**Task goal**
Where the records appear below, transcribe them exactly, leaving none out.

**Record set**

HfCo4Al8 (space group I4/mmm), +1.5% biaxial strain in the (110) plane by DFT (PBEsol) -> out-of-plane strain ε⊥ for the (110) orientation -0.883 %
ThAu2Al2 (space group P4/nmm), -0.75% biaxial strain in the (110) plane by DFT (r2SCAN) -> out-of-plane strain ε⊥ for the (110) orientation 0.753 %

Computed values

PET-MAD-S 1.6 (machine-learned potential) predicts that Li in Im-3m has a bulk modulus of 12 GPa. When Li (Im-3m) is measured, the bulk modulus is 11.5 GPa (compressibility).

MACE-MPA-0 (machine-learned potential) predicts that orthorhombic NbMo in Cmmm, No. 65 has a bulk modulus of 250 GPa.

MACE-MPA-0 (machine-learned potential) gives tetragonal CTiO4 in I4_1/amd, No. 141 a bulk modulus of 187 GPa.

rigid-ion Morse (force field) predicts that perovskite MgGeO3 in Pnma has a bulk modulus of 219 GPa. Experimentally, MgGeO3 (Pnma) has a bulk modulus of 229 GPa (perovskite).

Simulation summary

B$_7$NP$_6$ (space group I$\bar{4}$m2); r2SCAN; volume 10.8 Å³/atom
Sr-Cu-Ga compound SrCu$_2$Ga$_2$ (space group P4/nmm); r2SCAN; volume 18.8 Å³/atom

{"formula": "interstitial N at the Σ5(310)[001] STGB in CsCl-type RuAl", "case": "1.18 solute atoms per nm²", "xc": "RPBE", "remark": "not checked against measurements", "E_seg (best site, relative to the matching site in bulk RuAl, negative if bound) [eV]": -0.72}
Calculated properties

* Cr2O5·H2O (P1): DFT-r2SCAN density 3.03 g/cm³, cohesive energy 4.43 eV/atom
* LaCs3Br6 (C2/c): r2SCAN+rVV10 net moment 0.00 μB per atom
* Cs2CaZr2F12 (R-3m): DFT-r2SCAN volume 19.7 Å³ per atom
* ScRhGa5 (P4/mmm): DFT-r2SCAN volume 16.8 Å³ per atom
* antiperovskite PbSr3O (Pm-3m): DFT-r2SCAN density 5.85 g/cm³, energy above competing phases -46 meV/atom, cohesive energy 3.88 eV/atom
* VRb3F5 (P4/mmm), double counting: following, kelvin: 600: PBEsol+DMFT at 600 K magnetic ions' share of the states at the poorer edge of the gap by DMFT, taken as 0 if there is no gap or a wide band sets it 0.0 %
* InSiI5 (P21/m): r2SCAN+rVV10 calculated band gap 2.69 eV
* BaPd4Ge4 (I4/m): DFT-r2SCAN net moment 0.00 μB per atom
* NbKTeO6 (Imma): r2SCAN+rVV10 density 4.39 g/cm³, energy above competing phases -53 meV/atom, cohesive energy 5.11 eV/atom
* Al2Si2O5F4 (P1): DFT-r2SCAN energy of formation -3.38 eV per atom
* XeF4 (P21/c): r2SCAN+D4 density 4.23 g/cm³ [observed: density 4.04 g/cm³ (solid, 298 K)]
* Co3RbO6 (C2/m): r2SCAN+U largest atomic moment 1.05 μB, magnetisation 0.00 T, lead of parallel spins over the best other order -18 meV per magnetic atom
* NiMgO3 (C2/m): r2SCAN+U net moment 0.00 μB per atom
* chalcopyrite AlAgSe2: DFT-HSE06 calculated least direct gap 2.30 eV, density 4.90 g/cm³, energy above competing phases -75 meV/atom [observed: band gap 2.55 eV, density 5.07 g/cm³ (chalcopyrite, X-ray)]
* InCsTe2 (I4/mcm): DFT-r2SCAN density 5.15 g/cm³, energy above competing phases 14 meV/atom, cohesive energy 2.83 eV/atom
* Pt2PbO6 (Pnnm), no spin: DFT-r2SCAN volume 12.3 Å³ per atom
* Nb4BeTe2Cl2 (I4/mmm): r2SCAN+rVV10 density 5.65 g/cm³, energy above competing phases 24 meV/atom, cohesive energy 5.08 eV/atom, states at Fermi level 0.35 per eV per atom
* CuCs2O2 (P42/mbc): DFT-r2SCAN largest atomic moment 0.58 μB, magnetisation 0.00 T, lead of parallel spins over the best other order -7 meV per magnetic atom
* AlMg2KSe4 (I-42m): DFT-HSE06 calculated band gap 2.98 eV
* MnAlSi (I4mm): DFT-r2SCAN energy of formation -0.29 eV per atom
* tetragonal CrRbF3 perovskite: r2SCAN+U calculated least direct gap 2.15 eV
* InFeCo2Se4 (I212121): DFT-r2SCAN largest atomic moment 3.15 μB, magnetisation 0.00 T, size of the spin polarisation at Fermi level 0.0 %, lead of parallel spins over the best other order -77.5 meV per magnetic atom
* TcCuAc2O6 (P21/c): r2SCAN+rVV10 energy of formation -2.64 eV per atom
* Na2SiAs2 (Ibam): DFT-PBE calculated least direct gap 0.95 eV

**Output**
HfCo4Al8 (space group I4/mmm), +1.5% biaxial strain in the (110) plane by DFT (PBEsol) -> out-of-plane strain ε⊥ for the (110) orientation -0.883 %
ThAu2Al2 (space group P4/nmm), -0.75% biaxial strain in the (110) plane by DFT (r2SCAN) -> out-of-plane strain ε⊥ for the (110) orientation 0.753 %

Computed values

PET-MAD-S 1.6 (machine-learned potential) predicts that Li in Im-3m has a bulk modulus of 12 GPa. When Li (Im-3m) is measured, the bulk modulus is 11.5 GPa (compressibility).

MACE-MPA-0 (machine-learned potential) predicts that orthorhombic NbMo in Cmmm, No. 65 has a bulk modulus of 250 GPa.

MACE-MPA-0 (machine-learned potential) gives tetragonal CTiO4 in I4_1/amd, No. 141 a bulk modulus of 187 GPa.

rigid-ion Morse (force field) predicts that perovskite MgGeO3 in Pnma has a bulk modulus of 219 GPa. Experimentally, MgGeO3 (Pnma) has a bulk modulus of 229 GPa (perovskite).

Simulation summary

B$_7$NP$_6$ (space group I$\bar{4}$m2); r2SCAN; volume 10.8 Å³/atom
Sr-Cu-Ga compound SrCu$_2$Ga$_2$ (space group P4/nmm); r2SCAN; volume 18.8 Å³/atom

{"formula": "interstitial N at the Σ5(310)[001] STGB in CsCl-type RuAl", "case": "1.18 solute atoms per nm²", "xc": "RPBE", "remark": "not checked against measurements", "E_seg (best site, relative to the matching site in bulk RuAl, negative if bound) [eV]": -0.72}
Calculated properties

* Cr2O5·H2O (P1): DFT-r2SCAN density 3.03 g/cm³, cohesive energy 4.43 eV/atom
* LaCs3Br6 (C2/c): r2SCAN+rVV10 net moment 0.00 μB per atom
* Cs2CaZr2F12 (R-3m): DFT-r2SCAN volume 19.7 Å³ per atom
* ScRhGa5 (P4/mmm): DFT-r2SCAN volume 16.8 Å³ per atom
* antiperovskite PbSr3O (Pm-3m): DFT-r2SCAN density 5.85 g/cm³, energy above competing phases -46 meV/atom, cohesive energy 3.88 eV/atom
* VRb3F5 (P4/mmm), double counting: following, kelvin: 600: PBEsol+DMFT at 600 K magnetic ions' share of the states at the poorer edge of the gap by DMFT, taken as 0 if there is no gap or a wide band sets it 0.0 %
* InSiI5 (P21/m): r2SCAN+rVV10 calculated band gap 2.69 eV
* BaPd4Ge4 (I4/m): DFT-r2SCAN net moment 0.00 μB per atom
* NbKTeO6 (Imma): r2SCAN+rVV10 density 4.39 g/cm³, energy above competing phases -53 meV/atom, cohesive energy 5.11 eV/atom
* Al2Si2O5F4 (P1): DFT-r2SCAN energy of formation -3.38 eV per atom
* XeF4 (P21/c): r2SCAN+D4 density 4.23 g/cm³ [observed: density 4.04 g/cm³ (solid, 298 K)]
* Co3RbO6 (C2/m): r2SCAN+U largest atomic moment 1.05 μB, magnetisation 0.00 T, lead of parallel spins over the best other order -18 meV per magnetic atom
* NiMgO3 (C2/m): r2SCAN+U net moment 0.00 μB per atom
* chalcopyrite AlAgSe2: DFT-HSE06 calculated least direct gap 2.30 eV, density 4.90 g/cm³, energy above competing phases -75 meV/atom [observed: band gap 2.55 eV, density 5.07 g/cm³ (chalcopyrite, X-ray)]
* InCsTe2 (I4/mcm): DFT-r2SCAN density 5.15 g/cm³, energy above competing phases 14 meV/atom, cohesive energy 2.83 eV/atom
* Pt2PbO6 (Pnnm), no spin: DFT-r2SCAN volume 12.3 Å³ per atom
* Nb4BeTe2Cl2 (I4/mmm): r2SCAN+rVV10 density 5.65 g/cm³, energy above competing phases 24 meV/atom, cohesive energy 5.08 eV/atom, states at Fermi level 0.35 per eV per atom
* CuCs2O2 (P42/mbc): DFT-r2SCAN largest atomic moment 0.58 μB, magnetisation 0.00 T, lead of parallel spins over the best other order -7 meV per magnetic atom
* AlMg2KSe4 (I-42m): DFT-HSE06 calculated band gap 2.98 eV
* MnAlSi (I4mm): DFT-r2SCAN energy of formation -0.29 eV per atom
* tetragonal CrRbF3 perovskite: r2SCAN+U calculated least direct gap 2.15 eV
* InFeCo2Se4 (I212121): DFT-r2SCAN largest atomic moment 3.15 μB, magnetisation 0.00 T, size of the spin polarisation at Fermi level 0.0 %, lead of parallel spins over the best other order -77.5 meV per magnetic atom
* TcCuAc2O6 (P21/c): r2SCAN+rVV10 energy of formation -2.64 eV per atom
* Na2SiAs2 (Ibam): DFT-PBE calculated least direct gap 0.95 eV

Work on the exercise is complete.